Bulatov was best known as one of the creators of the Sots Art movement that made use of Soviet slogans and shot him to fame in the final years of the USSR.
"One of the founders of Moscow conceptualism and Sots-Art passed away on Sunday in Paris, as confirmed by his wife," an academy spokesperson told AFP.
Bulatov's ironic works contrasted with the serious and dogmatic state-approved art in the Soviet Union.
His most famous work is dubbed Glory to the CSPU -- the Communist Party of the Soviet Union -- written in large red letters on the backdrop of a clear blue sky.
It was auctioned off in London for $2.2 million in 2008.
Sots Art was inspired by Pop Art, an art movement that used imagery from Western mass culture.
While his ironic art earned him popularity in Moscow intellectual circles, he was largely unknown to a broader audience until shortly before the collapse of the Soviet Union.
Bulatov left the Soviet Union in the late 1980s.

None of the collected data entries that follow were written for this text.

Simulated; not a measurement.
{"formula": "Ba2P2O7", "space_group": "Pnma", "property": "spin–orbit splittings at the band edges", "method": {"name": "r²SCAN with spin–orbit coupling", "program": "dft", "known_error": "In our tests on 11 semiconductors with no atom heavier than tellurium, r²SCAN's split-off energies were typically 5% under the measured ones (in Carrier and Wei, arXiv:cond-mat/0403409), while its gaps are usually too narrow, and its spin splittings have had only one test against measurement (Sakano et al., arXiv:1205.3005)."}, "notes": ["The bands, and so the gap, were made self-consistent with spin–orbit coupling, with no atom moved.", "The crystal has an inversion, which with time reversal keeps every level twofold, so no band's spins are split.", "The remaining notes are on the crystal's structure and ground state.", "The gap in r²SCAN is typically 20 to 30% too narrow, by our tests."], "caution": "The crystal's structure or ground state is in some doubt; see the notes after the results.", "structure": {"cell": {"a": 9.314, "b": 5.622, "c": 13.87}, "sites": [["Ba", "4c", 0.1389, 0.25, 0.0826], ["Ba", "4c", 0.1582, 0.25, 0.7545], ["P", "4c", 0.0472, 0.25, 0.3147], ["P", "4c", 0.2814, 0.25, 0.4569], ["O", "4c", 0.1173, 0.25, 0.4213], ["O", "4c", 0.2736, 0.25, 0.5666], ["O", "4c", 0.3865, 0.25, 0.1687], ["O", "8d", 0.0963, 0.0258, 0.2623], ["O", "8d", 0.1443, 0.5266, 0.919]], "relaxed_in": "r²SCAN", "starting_structure": "a measured one from the Crystallography Open Database"}, "values": {"r²SCAN_gap_without_the_coupling_eV": 5.9, "r²SCAN_gap_with_the_coupling_eV": 5.9, "valence_top_at": "Γ", "conduction_bottom_at": "Γ", "valence_spin_splitting_meV": 0, "valence_spin_splitting_coefficient_α_eV_Å": 0, "conduction_spin_splitting_meV": 0, "conduction_spin_splitting_coefficient_α_eV_Å": 0}, "ground_state": {"method": "r²SCAN", "program": "dft", "energy_above_hull_meV_per_atom": 0, "magnetic_order": "none"}, "notes_on_the_results": {"notes": ["Without the coupling, neither edge is a threefold level that lies clear of the other bands, so no split-off energy is given.", "The remaining notes are on the crystal's structure and ground state.", "Learned potentials relaxed some other structures of this formula and put them higher, and DFT didn't calculate them, so one may still be lower."]}, "run_times": {"this_property": ["r²SCAN+SOC single point with band energies (44 atoms, 16 k-points, with a search for the band edges over many further k-points): 43 s on 16 vCPUs (AMD EPYC)."]}}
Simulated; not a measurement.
{"formula": "Tl3SmSb2Se6", "space_group": "C2/m", "property": "band gap", "method": {"name": "HSE06, without phonons or spin–orbit coupling, but for the values that name the coupling", "program": "our DFT code", "known_error": "In our tests on 56 compounds of Tl, Pb or Bi, HSE06 without spin–orbit coupling missed the measured gap by 0.5 eV on average, and was usually too wide."}, "notes": ["HSE06's band edges were sought on its k-mesh, at points where the ground state's bands lie at or near their edges, and where its own levels pointed to a narrower gap. So a place that symmetry doesn't fix is usually taken from those bands, and is only rough.", "Real 4f levels can lie within the gap, and absorb light below it.", "In our tests on 16 gaps under 4 eV, HSE06 with the coupling was 0.2 eV narrower than measured on average, and it can be 1 eV narrower in an ionic crystal.", "Coordinates of k are in the reciprocal axes of the conventional cell.", "The remaining notes are on the crystal's structure and ground state.", "Sm is calculated as trivalent, with its 4f electrons held in the core, so their moment and levels are left out. Its PAW file is pslibrary's, regenerated with an added f projector that was set by agreement with VASP.", "Sm's empty 4f level may really lie below the conduction band, and narrow the gap.", "The ground state's values with spin–orbit coupling are our DFT code's without it, plus the changes that VASP finds in r²SCAN, since our DFT code can't add it with our PAW files that hold 4f electrons in the core."], "caution": "The crystal's structure or ground state is in some doubt; see the notes after the results.", "values": {"band_gap_eV": 1.11, "gap_type": "indirect", "valence_top_at": "zone-boundary point k = (0, 0, 0.5)", "conduction_bottom_at": "zone-boundary point k = (0, 1, 0)", "least_direct_gap_eV": 1.33, "least_direct_gap_at": "near k = (0, 0.96, 0)", "band_gap_with_spin_orbit_eV": 0.96, "least_direct_gap_with_spin_orbit_eV": 1.19}, "structure": {"cell": {"a": 7.254, "b": 12.558, "c": 7.942, "beta": 107.7}, "sites": [["Tl", "2a", 0, 0, 0], ["Tl", "4g", 0, 0.3362, 0], ["Sm", "2d", 0, 0.5, 0.5], ["Sb", "4h", 0, 0.1665, 0.5], ["Se", "4i", 0.2315, 0, 0.7084], ["Se", "8j", 0.2397, 0.3314, 0.7123]], "relaxed_in": "r²SCAN+rVV10", "starting_structure": "a calculated one from the Alexandria database"}, "ground_state": {"method": "r²SCAN+rVV10", "program": "our DFT code", "energy_above_hull_meV_per_atom": 6, "band_gap_eV": 0.87, "band_gap_with_spin_orbit_eV": 0.72, "magnetic_order_without_4f_moments": "none"}, "notes_on_the_results": {"notes": ["The gap with spin–orbit coupling is HSE06's, less the 0.15 eV that the coupling takes from the gap in VASP's r²SCAN on this structure. That is only an estimate, and may be too wide, since VASP's band edges weren't searched for. The least direct gap with it is estimated in the same way. The coupling can't be added in our DFT code, since our PAW files with 4f electrons in the core are only scalar-relativistic.", "The remaining notes are on the crystal's structure and ground state.", "The ground state's band edges weren't searched for again with spin–orbit coupling, so its gap with that may be too wide."]}, "run_times": {"this_property": ["Our DFT code, HSE06 single point with band energies (12 atoms, 45 k-points, bands at 6 k-points): 8.2 min on 16 vCPUs (Intel Xeon)."]}}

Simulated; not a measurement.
{"formula": "Pd3AgAu4", "space_group": "C2/m", "property": "orbital make-up of the electronic states", "method": {"name": "r²SCAN, with Löwdin's projections of the states", "program": "our DFT code", "known_error": "In our tests on 61 crystals, our DFT code and VASP agreed within 0.05 eV on a centre and 1 point on a share nine times in ten, but another choice of orbitals often changes a share by 10 to 60% of itself, and typically moves a centre by 0.1 eV, or by 0.3 for an early metal's d and 0.7 for a metal's p."}, "notes": ["Our DFT code projects the states on free atoms' orbitals, made orthogonal by Löwdin's method, and our own script averages over energy, so counts and shares are approximate.", "A shell's centre is the mean energy of the middle 80% of its filled states, over all its element's atoms, and its marks are the means around their 10% and 90% points. Its count includes its share of the bonds, so a formally empty shell has one too.", "Energies are from the Fermi level, and states are counted down to −12 eV. A shell may have gaps between its marks, so its centre is a mean and needn't be a level. Weight in a distant band can pull a mark far out, and the centre too.", "Densities of states are of both spins, and are converged to about 5%, except beside narrow peaks and in dips. Those at the Fermi level are averaged over about 0.1 eV, so beside a steep edge they take in its tail.", "The rest of the states lies in shells that aren't named, such as most elements' outer s, or in no orbital, as between the atoms. Most metals' empty p shells aren't projected on, so their neighbours' counts and shares take in part of that weight.", "These states are calculated without spin–orbit coupling, which would split Au 5d."], "caution": "The crystal's structure or ground state is in some doubt; see the notes after the results.", "values": {"filled_shells": {"Pd 4d": {"electrons_per_atom": 9.5, "centre_eV": -1.99, "lower_mark_eV": -4.6, "upper_mark_eV": -0.6}, "Ag 4d": {"electrons_per_atom": 9.8, "centre_eV": -4.16, "lower_mark_eV": -5.4, "upper_mark_eV": -2.1}, "Au 5d": {"electrons_per_atom": 9.7, "centre_eV": -4.12, "lower_mark_eV": -6.0, "upper_mark_eV": -1.7}}, "states_at_the_fermi_level_per_eV_per_atom": 0.33, "mean_states_per_eV_per_atom_in_ranges_from_the_fermi_level": {"−1.5 to 0 eV": 1.39, "−0.3 to 0 eV": 0.45, "0 to 0.3 eV": 0.28, "0 to 1.5 eV": 0.27}, "shares_at_the_fermi_level_percent": {"Pd 4d": 49, "Au 5d": 14, "Ag 4d": 2, "the rest": 35}, "states_at_the_fermi_level_per_eV_per_atom_of_its_element": {"Pd 4d": 0.44, "Ag 4d": 0.049, "Au 5d": 0.096}}, "structure": {"cell": {"a": 18.664, "b": 2.879, "c": 4.912, "beta": 93.9}, "sites": [["Pd", "2a", 0, 0, 0], ["Pd", "4i", 0.1248, 0, 0.379], ["Ag", "2d", 0, 0.5, 0.5], ["Au", "4i", 0.2504, 0, 0.7489], ["Au", "4i", 0.3781, 0, 0.1203]], "relaxed_in": "r²SCAN", "starting_structure": "a calculated one from the Alexandria database"}, "ground_state": {"method": "r²SCAN", "program": "our DFT code", "energy_above_hull_meV_per_atom": 31, "magnetic_order": "none"}, "notes_on_the_results": {"notes": ["Within 1.5 eV of the Fermi level the density of states, per eV and atom and averaged over about 0.1 eV, is highest (1.94) at −1.30 eV. Within 1.5 eV of the Fermi level it is lowest (0.24) at +1.15 eV.", "The remaining notes are on the crystal's structure and ground state.", "Another structure of this formula, one from OQMD in space group I4/mmm, lies 26 meV per atom below the crystal."]}, "run_times": {"this_property": ["Our DFT code, r²SCAN single point with density of states (8 atoms, 1,008 k-points, 7,406-point k-mesh for the density of states): 2.7 min on 16 vCPUs (Intel Xeon)."]}}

He was born in 1933 in the Urals city of Yekaterinburg -- known as Sverdlovsk at the time -- into a family of staunch communists.
Bualatov worked as a children's book illustrator after graduating from arts school.
He later formed an art collective called Sretensky Boulevard, part of a wider contemporary art movement opposing official art known as Moscow Conceptualists.
Art was tightly controlled in the USSR, with artists who did not tow the party line remaining underground until some liberalisation in the late Soviet period, when Bulatov's works were exhibited at the Venice Biennale in 1988.
This was when he gained international fame and migrated first to New York and then to Paris.